Class HbaseSchemaUtils


  • public class HbaseSchemaUtils
    extends Object
    Collection of helpful utilities that handle HBase schema inference, type, and naming conversion.
    • Method Summary

      All Methods Static Methods Concrete Methods 
      Modifier and Type Method Description
      static Object coerceType​(boolean isNative, org.apache.arrow.vector.types.pojo.ArrowType type, byte[] value)
      Helper that can coerce the given HBase value to the requested Apache Arrow type.
      static String[] extractColumnParts​(String glueColumnName)
      Helper which can go from a Glue/Apache Arrow column name to its HBase family + column.
      static org.apache.hadoop.hbase.TableName getQualifiedTable​(TableName tableName)
      Helper which goes from an Athena Federation SDK TableName to an HBase TableName.
      static String getQualifiedTableName​(TableName tableName)
      Helper which goes from an Athena Federation SDK TableName to an HBase table name string.
      static org.apache.arrow.vector.types.pojo.Schema inferSchema​(HBaseConnection client, TableName tableName, int numToScan)
      This method will produce an Apache Arrow Schema for the given TableName and HBase connection by scanning up to the requested number of rows and using basic schema inference to determine data types.
      static org.apache.arrow.vector.types.Types.MinorType inferType​(String strVal)
      Given a value from HBase attempt to infer it's type.
      static byte[] toBytes​(boolean isNative, Object value)
      Used to convert from Apache Arrow typed values to HBase values.
    • Method Detail

      • inferSchema

        public static org.apache.arrow.vector.types.pojo.Schema inferSchema​(HBaseConnection client,
                                                                            TableName tableName,
                                                                            int numToScan)
        This method will produce an Apache Arrow Schema for the given TableName and HBase connection by scanning up to the requested number of rows and using basic schema inference to determine data types.
        Parameters:
        client - The HBase connection to use for the scan operation.
        tableName - The HBase TableName for which to produce an Apache Arrow Schema.
        numToScan - The number of records to scan as part of producing the Schema.
        Returns:
        An Apache Arrow Schema representing the schema of the HBase table.
      • getQualifiedTableName

        public static String getQualifiedTableName​(TableName tableName)
        Helper which goes from an Athena Federation SDK TableName to an HBase table name string.
        Parameters:
        tableName - An Athena Federation SDK TableName.
        Returns:
        The corresponding HBase table name string.
      • getQualifiedTable

        public static org.apache.hadoop.hbase.TableName getQualifiedTable​(TableName tableName)
        Helper which goes from an Athena Federation SDK TableName to an HBase TableName.
        Parameters:
        tableName - An Athena Federation SDK TableName.
        Returns:
        The corresponding HBase TableName.
      • inferType

        public static org.apache.arrow.vector.types.Types.MinorType inferType​(String strVal)
        Given a value from HBase attempt to infer it's type.
        Parameters:
        value - An HBase value.
        Returns:
        The Apache Arrow Minor Type most closely associated with the provided value.
      • coerceType

        public static Object coerceType​(boolean isNative,
                                        org.apache.arrow.vector.types.pojo.ArrowType type,
                                        byte[] value)
        Helper that can coerce the given HBase value to the requested Apache Arrow type.
        Parameters:
        isNative - If True, the HBase value is stored using native bytes.

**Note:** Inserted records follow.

Relaxed surfaces of ThTcCoSi2 (Cccm)

Miller indices refer to the conventional cell with roughly a = 9.8 Å, b = 5.8 Å, c = 5.8 Å. A slab's termination, or an adsorbate's site, needn't be the most stable one. Unless it was free, the lattice is the bulk crystal's, which may come from another functional.

A (100) slab (8 Co, 16 Si, 8 Tc and 8 Th atoms), relaxed in r2SCAN:
40
Lattice="5.8338 0 0 0 5.9108 0 0 0 34.9488" pbc="T T F"
Th 1.489 0 8.243
Si 4.465 0 9.123
Si 1.347 2.955 9.102
Tc 2.932 1.516 10.201
Co 5.819 1.479 10.245
Tc 2.932 4.395 10.201
Co 5.819 4.432 10.245
Si 1.422 0 11.36
Si 4.461 2.955 11.382
Th 4.383 0 12.624
Th 1.473 2.955 12.644
Si 1.522 0 13.944
Si 4.292 2.955 13.944
Co 2.909 1.475 15.052
Tc 5.822 1.479 15.064
Co 2.909 4.436 15.052
Tc 5.822 4.432 15.064
Si 4.289 0 16.175
Si 1.533 2.955 16.172
Th 1.448 0 17.463
Th 4.364 2.955 17.486
Si 4.451 0 18.777
Si 1.372 2.955 18.774
Tc 2.906 1.476 19.885
Co 5.827 1.481 19.897
Tc 2.906 4.434 19.885
Co 5.827 4.43 19.897
Si 1.375 0 21.005
Si 4.439 2.955 21.005
Th 4.39 0 22.304
Th 1.466 2.955 22.324
Si 1.545 0 23.567
Si 4.339 2.955 23.589
Tc 0.016 1.44 24.749
Co 2.903 1.476 24.704
Co 2.903 4.435 24.704
Tc 0.016 4.471 24.749
Si 4.264 0 25.847
Si 1.549 2.955 25.826
Th 4.407 2.955 26.706

A (100) slab (8 Co, 16 Si, 8 Tc and 8 Th atoms, net moment 0.1 μB), relaxed in r2SCAN with the first 20 atoms held:
40
Lattice="5.8338 0 0 0 5.9108 0 0 0 33.649" pbc="T T F"
Si 4.453 0 12.642
Si 1.38 2.955 12.642
Co 0 1.478 13.759
Tc 2.917 1.478 13.759
Co 0 4.433 13.759
Tc 2.917 4.433 13.759
Si 1.38 0 14.875
Si 4.453 2.955 14.875
Th 4.375 0 16.175
Th 1.458 2.955 16.175
Si 1.537 0 17.474
Si 4.297 2.955 17.474
Tc 0 1.478 18.591
Co 2.917 1.478 18.591
Tc 0 4.433 18.591
Co 2.917 4.433 18.591
Si 4.297 0 19.707
Si 1.537 2.955 19.707
Th 1.458 0 21.007
Th 4.375 2.955 21.007
Si 1.564 0 7.956
Si 4.27 2.955 7.956
Tc 0 1.478 8.927
Tc 0 4.433 8.927
Co 2.917 1.478 8.972
Co 2.917 4.433 8.972
Si 4.311 0 10.021
Si 1.523 2.955 10.021
Th 1.437 0 11.289
Th 4.397 2.955 11.289
Si 4.445 0 22.261
Si 1.389 2.955 22.261
Co 0 1.478 23.433
Co 0 4.433 23.433
Tc 2.917 1.478 23.463
Tc 2.917 4.433 23.463
Si 1.367 0 24.611
Si 4.466 2.955 24.611
Th 4.358 0 25.491
Th 1.476 2.955 25.491

A (311) slab (20 Co, 40 Si, 20 Tc and 20 Th atoms), relaxed in r2SCAN:
100
Lattice="8.3048 0 0 3.9891 15.7657 0 0 0 27.0735" pbc="T T F"
Tc 9.248 5.429 7.872
Tc 7.09 13.312 7.872
Co 5.179 5.405 8.073
Co 11.326 13.288 8.073
Si 5.237 3.166 8.189
Si 3.08 11.048 8.189
Si 0.951 3.09 8.263
Si 7.098 10.973 8.263
Th 3.153 0.702 8.623
Si 3.089 6.188 8.648
Th 9.299 8.585 8.623
Si 9.236 14.071 8.648
Th 7.281 0.746 8.68
Si 7.194 6.211 8.72
Th 5.123 8.629 8.68
Si 5.036 14.093 8.72
Tc 3.087 3.79 9.056
Co 7.245 3.863 9.091
Co 5.087 11.746 9.091
Tc 9.234 11.673 9.056
Tc 5.2 2.113 10.322
Tc 3.042 9.995 10.322
Co 1.054 2.135 10.363
Co 7.201 10.018 10.363
Si 7.284 7.728 10.734
Si 5.126 15.611 10.734
Si 3.024 7.63 10.802
Si 9.171 15.512 10.802
Th 9.34 5.245 10.878
Th 7.182 13.127 10.878
Th 5.173 5.283 10.96
Th 11.32 13.166 10.96
Si 7.322 2.877 11.203
Si 5.164 10.759 11.203
Si 3.084 2.797 11.269
Si 9.231 10.68 11.269
Co 3.158 0.491 11.598
Tc 7.312 0.501 11.637
Tc 5.154 8.384 11.637
Co 9.305 8.374 11.598
Co 3.102 6.745 12.908
Tc 7.259 6.735 12.917
Tc 5.101 14.618 12.917
Co 9.249 14.628 12.908
Si 3.178 4.473 13.242
Si 9.325 12.356 13.242
Si 7.222 4.374 13.323
Si 5.064 12.257 13.323
Th 1.079 1.983 13.537
Th 5.231 1.983 13.537
Th 3.073 9.866 13.537
Th 7.226 9.866 13.537
Si 5.127 7.375 13.832
Si 9.388 7.474 13.75
Si 11.274 15.258 13.832
Si 7.23 15.357 13.75
Co 5.203 5.103 14.166
Tc 9.351 5.113 14.156
Tc 7.193 12.996 14.156
Co 11.35 12.986 14.166
Tc 3.151 3.465 15.437
Tc 9.298 11.348 15.437
Co 7.305 3.475 15.476
Co 5.147 11.357 15.476
Si 7.379 1.168 15.804
Si 5.221 9.051 15.804
Si 3.141 1.089 15.87
Si 9.288 8.972 15.87
Th 3.132 6.566 16.114
Th 9.279 14.448 16.114
Th 7.27 6.604 16.196
Th 5.112 14.487 16.196
Si 9.326 4.12 16.339
Si 5.28 4.219 16.271
Si 7.168 12.003 16.339
Si 3.122 12.102 16.271
Co 1.104 1.831 16.711
Co 7.251 9.714 16.711
Tc 5.263 1.853 16.751
Tc 3.105 9.736 16.751
Co 3.218 0.103 17.983
Tc 7.375 0.176 18.018
Co 9.365 7.986 17.983
Tc 5.218 8.059 18.018
Th 3.181 3.22 18.393
Si 9.415 5.638 18.354
Si 5.216 5.66 18.425
Th 9.328 11.103 18.393
Si 7.257 13.521 18.354
Si 11.363 13.543 18.425
Th 7.31 3.264 18.451
Th 5.152 11.146 18.451
Si 1.207 0.876 18.811
Si 7.354 8.758 18.811
Si 5.225 0.8 18.884
Si 3.067 8.683 18.884
Co 3.125 6.444 19
Co 9.272 14.327 19
Tc 7.362 6.419 19.201
Tc 5.204 14.302 19.201

A (310) slab (16 Co, 32 Si, 16 Tc and 16 Th atoms), relaxed in r2SCAN with the first 36 atoms held:
80
Lattice="5.9108 0 0 0 19.9924 0 0 0 26.0347" pbc="T T F"
Th 0 4.346 10.865
Tc 1.478 9.344 10.865
Tc 4.433 9.344 10.865
Th 0 14.342 10.865
Tc 1.478 19.34 10.865
Tc 4.433 19.34 10.865
Si 0 1.232 11.099
Si 0 11.228 11.099
Si 2.955 5.042 11.965
Si 2.955 15.038 11.965
Th 2.955 1.792 12.275
Co 1.478 6.79 12.275
Co 4.433 6.79 12.275
Th 2.955 11.788 12.275
Co 1.478 16.786 12.275
Co 4.433 16.786 12.275
Si 2.955 8.538 12.585
Si 2.955 18.534 12.585
Si 0 2.352 13.45
Si 0 12.348 13.45
Tc 1.478 4.237 13.685
Tc 4.433 4.237 13.685
Th 0 9.235 13.685
Tc 1.478 14.233 13.685
Tc 4.433 14.233 13.685
Th 0 19.231 13.685
Si 0 6.121 13.919
Si 0 16.118 13.919
Si 2.955 9.932 14.785
Si 2.955 19.928 14.785
Co 1.478 1.683 15.095
Co 4.433 1.683 15.095
Th 2.955 6.681 15.095
Co 1.478 11.68 15.095
Co 4.433 11.68 15.095
Th 2.955 16.678 15.095
Si 0 2.681 7.842
Si 0 12.678 7.842
Tc 1.594 4.439 8.139
Tc 4.316 4.439 8.139
Tc 1.594 14.435 8.139
Tc 4.316 14.435 8.139
Si 0 6.263 8.361
Th 0 9.597 8.362
Si 0 16.259 8.361
Th 0 19.594 8.362
Si 2.955 0.165 9.115
Si 2.955 10.161 9.115
Co 1.471 1.936 9.438
Co 4.44 1.936 9.438
Co 1.471 11.932 9.438
Co 4.44 11.932 9.438
Th 2.955 6.89 9.481
Th 2.955 16.886 9.481
Si 2.955 3.665 9.899
Si 2.955 13.661 9.899
Si 0 7.442 10.653
Si 0 17.439 10.653
Si 2.955 3.445 15.407
Si 2.955 13.441 15.407
Si 0 7.267 16.228
Si 0 17.263 16.228
Th 0 4.108 16.453
Tc 1.444 9.162 16.523
Tc 4.467 9.162 16.523
Th 0 14.104 16.453
Tc 1.444 19.158 16.523
Tc 4.467 19.158 16.523
Si 0 1.091 16.822
Si 0 11.087 16.822
Si 2.955 4.637 17.597
Si 2.955 14.633 17.597
Th 2.955 1.457 17.651
Co 1.575 6.521 17.683
Co 4.335 6.521 17.683
Th 2.955 11.453 17.651
Co 1.575 16.517 17.683
Co 4.335 16.517 17.683
Si 2.955 8.27 18.117
Si 2.955 18.266 18.117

If False, the value is serialized as a String.
        type - The Apache Arrow Type that the value should be coerced to before returning.
        value - The HBase value to coerce.
        Returns:
        The coerced value which is now allowed with the provided Apache Arrow type.
      • extractColumnParts

        public static String[] extractColumnParts​(String glueColumnName)
        Helper which can go from a Glue/Apache Arrow column name to its HBase family + column.
        Parameters:
        glueColumnName - The input column name in format "family:column".
        Returns:
      • toBytes

        public static byte[] toBytes​(boolean isNative,
                                     Object value)
        Used to convert from Apache Arrow typed values to HBase values.
        Parameters:
        isNative - If True, the HBase value should be stored using native bytes. If False, the value should be serialized as a String before storing it.
        value - The value to convert.
        Returns:
        The HBase byte representation of the value.